From the beginning, Lacerte says, "My idea was: Let’s create an environment where teams can deploy their services faster, and they will say, ‘Okay, I don’t want to build in the monolith anymore. I want to build a service.’" (Lacerte left the company in 2019.)
Working with the operations team, Lacerte’s group got more control and access to the company’s
AWS infrastructure, and started prototyping several orchestration technologies. "Back then, Kubernetes was a little underground, unknown," he says. "But we looked at the community, the number of pull requests, the velocity on GitHub, and we saw it was getting traction. And we found that it was much easier for us to manage than the other technologies."
They spun up the first few services on Kubernetes using
Chef and
Terraform provisioning, and as more services were added, more automation was, too. "We have clusters around the world—in Korea, in Australia, in Germany, and in the U.S.," says Lacerte. "Automation is critical for us." They’re now largely using
Kops, and are looking at managed Kubernetes offerings from several cloud providers.
Today, though the monolith still exists, there are fewer and fewer commits and features. All teams are deploying on the new infrastructure, and services are the norm. AppDirect now has more than 50 microservices in production and 15 Kubernetes clusters deployed on AWS and on premise around the world.

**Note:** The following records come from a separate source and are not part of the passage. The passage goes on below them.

Simulation summary

HSE06 gives Si6CSn2Ge3 (space group C2) an E_f of 0.20 eV/atom. PET-MAD-S 1.6 (machine-learned potential) gives BaScAgTe2Se (space group Cmcm) a shear sound speed (polycrystalline) of 2.041 km/s and a θD^el of 220.1 K. PBEsol predicts that HfPbGe2O8 (space group Cmmm) (remark: doubtful) has an average electronic part of the relative permittivity of 5.544 and a directionally averaged long-wavelength refractive index of 2.355. rVV10 predicts that ZrMoTiTe6 (space group R3) has an E_f of -0.48 eV/atom. HSE06 gives AgP3O6 (space group P2/m) a calculated band gap of 2.09 eV. r2SCAN predicts that RuGa3 (space group P42/mnm) has an E_f of -0.40 eV/atom. EAM (force field) predicts that Co4Pd (space group Immm) (remark: without LO-TO splitting) has a highest phonon wavenumber at q = 0 (without LO–TO splitting) of 284 cm⁻¹. PBEsol gives ScZn3InO6 (space group R3m) an E_f of -1.94 eV/atom.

Calculated properties

Q: What does r2SCAN give for cubic PtCuZnAl intermetallic (space group #216)?
A: The D(E$_{F}$) is 0.26 per eV per atom.

Q: What does r2SCAN+U shifted to the HSE06 gap give for pyroxene SrCoGe$_{2}$O$_{6}$?
A: The n (λ = 589 nm, E at 10° to c) is 1.84, the RI at 589 nm (along b) is 1.87 and the refractive index n at 26° from [100] (λ = 589 nm) is 1.89.

Q: What does r2SCAN give for tetragonal CaPdGaGe$_{2}$ (calcium palladium gallium germanide) (space group #107)?
A: The spectral width of the indefinite-permittivity range is 0.00 eV and the average interband ε₂ between 800 and 2500 nm is 63.

Task: estimate the r2SCAN result for tetragonal BaMgAg$_{2}$In intermetallic (space group #119).
Answer: (ρλ)_max (worst transport axis) 25.9 ×10⁻¹⁶ Ω m²

Task: estimate the r2SCAN+rVV10 result for CH5B9Br5Cs (space group P4/nmm).
Answer: minimum C–H interatomic distance 1.08 Å, minimum B–H interatomic distance 1.18 Å, nearest-neighbour B–B distance 1.68 Å, minimum B–Br interatomic distance 1.94 Å and minimum Cs–Br interatomic distance 3.79 Å

Q: What does r2SCAN give for trigonal SrCa$_{2}$O$_{3}$ (strontium calcium oxide) (space group #164)?
A: The pressure derivative of the band gap is -5.2 meV/GPa, the calculated ∂E$_{g}$/∂(ln V) is 0.56 eV, the calculated dE_g^dir/d ln V is 0.91 eV and the bulk modulus under hydrostatic loading is 108 GPa.

Q: What does r2SCAN give for Ba5SrCa5 (space group P-6m2)?
A: The average Bader volume of Ba is 52.6 Å^3, the average Bader volume of Sr is 79.7 Å^3 and the average Bader volume of Ca is 58.2 Å^3.

Q: What does r2SCAN give for hexagonal PbNb$_{3}$S$_{6}$ (lead niobium sulfide) (space group #193)?
A: The PDOS(E$_{F}$) of lead 6s orbitals per eV per atom of Pb is 0.003, the PDOS(E$_{F}$) of lead 6p orbitals per eV per atom of Pb is 0.091, the PDOS(E$_{F}$) of niobium 4d orbitals per eV per atom of Nb is 0.77 and the PDOS(E$_{F}$) of sulfur 3p orbitals per eV per atom of S is 0.077.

Lacerte’s strategy ultimately worked because of the very real impact the Kubernetes platform has had to deployment time. Due to less dependency on custom-made, brittle shell scripts with SCP commands, time to deploy a new version has shrunk from 4 hours to a few minutes. Additionally, the company invested a lot of effort to make things self-service for developers. "Onboarding a new service doesn’t require
Jira tickets or meeting with three different teams," says Lacerte. Today, the company sees 1,600 deployments per week, compared to 1-30 before.